To perform a classification of dynamic gestures, more processing steps are necessary. To take in account the temporal progression of the extreme points, their lateral change can be represented as a two dimensional trajectory (Fig. 10).

Fig. 10.
figure 10

Schematic figure of a waving operator (a) with the corresponding motion history image (b)

If we plot every position of an extreme point over time as an intensity value into a separate image, we can use the result as an input for a learned image based object detector to assign a motion image to a specific dynamic gesture. These resulting images are named here as motion history images (Fig. 11).

Fig. 11.
figure 11

Gestures represented as motion history images: (a) waving with both arms sideways, (b) movement from top to bottom with both arms, (c) circling with one arm above the head, d) waving with one arm above the head

Besides the already used HOG detector for the person detection, a trained convolutional neural network (CNN) [12, 13] would qualify for this task as well. As the expected image size of the motion history images is rather small (not more than 100 by 100 pixels) the necessary number of feature layers should be relatively low and hence computationally cheap. But this point hast to be investigated in the next works. An overview for the complete image processing flow with implemented and scheduled steps is shown in Fig. 12.

Fig. 12.
figure 12

Overall processing flow for the prototypical gesture recognition implementation

3.3 Results

The implementations has been executed on a mainstream Intel i7 powered system without GPU acceleration and heavy software optimization using the recorded on board data from the real flight experiment. Despite the recorded frame rate being 60 Hz, the processing rate dropped to only about 35 Hz, still qualifying as real time. One reason is the early extraction of the ROI hence reducing the effective image dimension to about 155 by 115 pixel for the processing and therefore reducing the computational load. Furthermore the integrated high resolution color stream has not been part of the processing flow at this stage.

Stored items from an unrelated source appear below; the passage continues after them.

Computed values

Cs2IBr (P4/mmm) by SevenNet-0 (machine-learned potential) -> bulk modulus B 6 GPa
Hg2BeS2Se (P3m1) by MACE-MPA-0 (machine-learned potential) -> C44 10.37 GPa, Voigt-Reuss-Hill Poisson ratio ν_VRH 0.377, speed of sound (longitudinal, polycrystalline) 3.265 km s⁻¹, v_t (polycrystal) 1.452 km s⁻¹, Debye temperature from elastic constants 170.8 K
IrSi (P63mc) by PET-OMAD-S (machine-learned potential) -> relative total energy (Pnma phase taken as zero) 687.8 meV atom⁻¹
Cd2Hg2SSeTe2 (Pmm2) by PBE -> formation energy per atom -0.32 eV per atom
Al2NiCo (Pmn2_1) by MACE-MPA-0 (machine-learned potential) -> formation energy per atom -0.47 eV per atom
B1 ZnO, +4.5% shear strain between [110] and [001] by rigid-ion Morse (force field) -> strain energy per atom 7.072 meV atom⁻¹, shear component of the stress tensor 5.566 GPa
B2 KI by PBEsol -> CBM effective mass 0.28 mₑ [expt.: KI (phase not stated): electron mass 0.536 m_e (polaron mass, at 5 K or lower, cyclotron resonance)]
ZrGe3O8 (C222), -1% biaxial strain in the (100) plane by PBEsol -> CBM effective mass 0.40 mₑ
cubic BiLi3 (Fm-3m) by PBEsol -> Voigt-Reuss-Hill Poisson ratio ν_VRH 0.197
MgGeO2 (P4mm), at 3 GPa by GLLB-SC -> CBM effective mass 0.50 mₑ
Cd2SSe (P-4m2), +2% uniaxial strain along [100], other dimensions held by PET-OMat-S (machine-learned potential) (remark: without LO-TO splitting) -> highest-frequency Γ mode without LO–TO splitting 227 cm^-1
Sn8AuPt (C222), -1.2% biaxial strain in the (010) plane by PET-OMAD-S (machine-learned potential) -> V/N 23.8 Å³/atom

Computed values

| formula | space group | system | theory | remark | result |
|---|---|---|---|---|---|
| InGaZnO₄ (IGZO) | P2/m, #10 | Os_Ga, Ga and Zn ordered in rows, charge +3, spin 1, about Cs symmetry, nucleus: O with 1 Ga at 1.93 Å, 1 Os at 2.06 Å and 2 Zn at 2.10 Å, 2.06 Å from the atom with the most spin | HSE06 | - | isotropic ¹⁷O hyperfine coupling a 3.06 MHz; axial ¹⁷O hyperfine coupling b (A∥ = a + 2b) 1.79 MHz; net spin on the atom (in its Voronoi cell) 0.034 electrons; net s spin on the atom (in its PAW sphere) -0.001 electrons; net p spin on the atom (in its PAW sphere) 0.008 electrons |
| cyclo-C(CH₂CH₃)CH₂CH₂CHCHCH adsorbed on Ru(0001) | - | - | r²SCAN+rVV10//rev-vdW-DF2 | the same calculation in rev-vdW-DF2 missed its lab check on binding energies | harmonic free energy of adsorption at 10 Pa (200 °C) -1.63 eV; harmonic free energy of adsorption at 10 Pa (300 °C) -1.33 eV; harmonic free energy of adsorption at 10 Pa (400 °C) -1.04 eV |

Computed values

Task: estimate the r²SCAN+rVV10 result for SnSb2Te4 [R-3m] (-1.5% uniaxial strain along [1-100]).
Answer: cell volume per atom 32.5 Å^3/atom
When unstrained SnSb2Te4 (R-3m) is measured, the volume is 31.94 Å³/atom (diffraction).

Task: estimate the SevenNet-0 (machine-learned potential) result for Ir3Co4Rh [P4mm] (at 3 GPa).
Answer: cell volume per atom 12.4 Å^3/atom

Task: estimate the r²SCAN+D3(BJ) result for C4N5S3 [P-1, triclinic] (pressure: 1 GPa).
Answer: cell volume per atom 12.8 Å^3/atom
In the lab, C4N5S3 (P-1) at ambient pressure shows a volume of 13.91 Å³/atom (293 K, diffraction).

Q: What does r²SCAN+rVV10 give for V2MoS6 [P-6m2]?
A: The cell volume per atom is 18.3 Å^3/atom.

Q: What does PET-OMAD-S (machine-learned potential) give for ordered Mg0.4Cd0.2Hg0.4Te [C2, monoclinic]?
A: The cell volume per atom is 34.0 Å^3/atom.

Task: estimate the r2SCAN result for intermetallic LaPdZn [Pnma, orthorhombic].
Answer: cell volume per atom 21.5 Å^3/atom

Task: estimate the PBEsol result for intermetallic RhAuCu4 [Pmmm, orthorhombic] (biaxial ε_∥ = -1.5%, (001) plane).
Answer: cell volume per atom 12.8 Å^3/atom

Q: What does PBEsol give for Ba5Bi2OTe [P4/mmm, tetragonal]?
A: The cell volume per atom is 37.9 Å^3/atom.

Task: estimate the r2SCAN result for ordered Si0.5Sn0.5 [I-4, tetragonal].
Answer: cell volume per atom 26.8 Å^3/atom

Task: estimate the PET-OMAD-S (machine-learned potential) result for ordered Mg0.75Hg0.25S [P-43m, cubic].
Answer: cell volume per atom 23.1 Å^3/atom

Q: What does r2SCAN give for Pb3SnS2Se2 [Pmm2] (+1% uniaxial strain along [100])?
A: The cell volume per atom is 27.8 Å^3/atom.

Q: What does r²SCAN-L give for the barium thallium oxide BaTlO3 [Pm-3m, cubic]?
A: The cell volume per atom is 16.0 Å^3/atom.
Simulation summary

Ti2V3Rh (R-3m) | HSE06 | elastic stiffness c33: 331.6 GPa | elastic stiffness c44: 97.59 GPa | isotropic Poisson ratio (VRH): 0.316 | longitudinal acoustic velocity (polycrystalline average): 6.796 km s⁻¹ | speed of sound (shear waves, polycrystal): 3.525 km s⁻¹ | θD from elastic constants: 481.0 K
LuTlTe2 (P63/mmc), on the lattice of CsLuTe2 | CAM-B3LYP+SOC | elastic stiffness c33: 35.56 GPa | elastic stiffness c44: 4.00 GPa | isotropic Poisson ratio (VRH): 0.272 | longitudinal acoustic velocity (polycrystalline average): 2.138 km s⁻¹ | speed of sound (shear waves, polycrystal): 1.196 km s⁻¹ | θD from elastic constants: 116.6 K
Cu2Rh4HfSi (P4/mmm) | PBEsol | elastic stiffness c33: 262.8 GPa | elastic stiffness c44: 121.4 GPa | isotropic Poisson ratio (VRH): 0.349 | longitudinal acoustic velocity (polycrystalline average): 5.352 km s⁻¹ | speed of sound (shear waves, polycrystal): 2.580 km s⁻¹ | θD from elastic constants: 363.2 K
Ir2Sc4Mg (R-3m) | PBEsol | elastic stiffness c33: 143.6 GPa | elastic stiffness c44: 36.49 GPa | isotropic Poisson ratio (VRH): 0.393 | longitudinal acoustic velocity (polycrystalline average): 4.431 km s⁻¹ | speed of sound (shear waves, polycrystal): 1.857 km s⁻¹ | θD from elastic constants: 233.3 K
TaSr2O4 (I4/mmm) | PBEsol | elastic stiffness c33: 247.0 GPa | elastic stiffness c44: 50.63 GPa | isotropic Poisson ratio (VRH): 0.311 | longitudinal acoustic velocity (polycrystalline average): 5.714 km s⁻¹ | speed of sound (shear waves, polycrystal): 2.990 km s⁻¹ | θD from elastic constants: 409.2 K
chalcopyrite ZnGeAs2 (I-42d), at 0.5 GPa | r2SCAN | elastic stiffness c33: 114.0 GPa | elastic stiffness c44: 58.43 GPa | isotropic Poisson ratio (VRH): 0.246 | longitudinal acoustic velocity (polycrystalline average): 4.991 km s⁻¹ | speed of sound (shear waves, polycrystal): 2.898 km s⁻¹ | θD from elastic constants: 340.1 K [experiment: ZnGeAs2 (I-42d) at ambient pressure: transverse speed of sound = 2.73 km/s, Debye temperature = 263 K (from elastic constants)]
Ca4AsSe2Cl (I4/mmm) | r2SCAN | elastic stiffness c33: 80.01 GPa | elastic stiffness c44: 26.04 GPa | isotropic Poisson ratio (VRH): 0.218 | longitudinal acoustic velocity (polycrystalline average): 5.099 km s⁻¹ | speed of sound (shear waves, polycrystal): 3.060 km s⁻¹ | θD from elastic constants: 339.6 K
SrLi4Ge3 (P4/mmm) | PBEsol | elastic stiffness c33: 45.76 GPa | elastic stiffness c44: 18.94 GPa | isotropic Poisson ratio (VRH): 0.258 | longitudinal acoustic velocity (polycrystalline average): 4.058 km s⁻¹ | speed of sound (shear waves, polycrystal): 2.319 km s⁻¹ | θD from elastic constants: 281.2 K
ZrS2 (R-3m) | rev-vdW-DF2 | elastic stiffness c33: 34.41 GPa | elastic stiffness c44: 3.34 GPa | isotropic Poisson ratio (VRH): 0.287
Sn2Hf3 (P4/mbm) | PBEsol | elastic stiffness c33: 167.0 GPa | elastic stiffness c44: 88.31 GPa | isotropic Poisson ratio (VRH): 0.268 | longitudinal acoustic velocity (polycrystalline average): 4.217 km s⁻¹ | speed of sound (shear waves, polycrystal): 2.373 km s⁻¹ | θD from elastic constants: 282.6 K
TiW2Al2 (P4/mbm) | HSE06 | elastic stiffness c33: 348.0 GPa | elastic stiffness c44: 146.4 GPa | isotropic Poisson ratio (VRH): 0.234 | longitudinal acoustic velocity (polycrystalline average): 6.023 km s⁻¹ | speed of sound (shear waves, polycrystal): 3.549 km s⁻¹ | θD from elastic constants: 472.0 K
VRuGa (P63/mmc) | HSE06 | elastic stiffness c33: 463.1 GPa | elastic stiffness c44: 17.03 GPa | isotropic Poisson ratio (VRH): 0.387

The deployed method to detect and track the operator within the infrared image stream performed well without losses through the whole video sequence (Operator Sequence 1, frames 539 – 1854). The neutral pose could be detected best (true positive rate TPR = 91.8%) followed by the detection of static gestures (TPR = 79.5%). Dynamic gestures could be detected in most cases by a motion analysis with a TPR of 70.5%. Only the recognition of dynamic gestures using a learned HOG detector on the motion images did not work as expected and showed poor detection rates. One reason might have been the very low effective resolution of 30 by 30 pixel of the used motion images for learning of the detector. A scaling and interpolation of the included body part positions might improve the detection rate. A temporal comparison of the performed gestures featuring the ground truth and the detections is shown in Fig. 13.

Fig. 13.
figure 13

Overview of the detection results of the recorded video sequence including the ground truth (GT)

4 Conclusion

This work proposed a method to collect gestural command components for the commanding of airborne UAS. An adaptive command component composition approach has been presented that is capable of distinguishing between different gesture types as well as an exemplary processing flow for the demand-driven information gathering of static 2D gestures. Lastly the gesture separation part of the proposed method has been evaluated on real life data from an airborne platform with a prototypical implementation. The used multisensory camera system performed well in the infrared domain but showed deficiencies in the depth stream at the given distances. Other sensor systems have to be considers in the next development steps. Future work will gradually implement all proposed concept parts into the system to establish an operational prototype for a complete gesture based UAS tasking.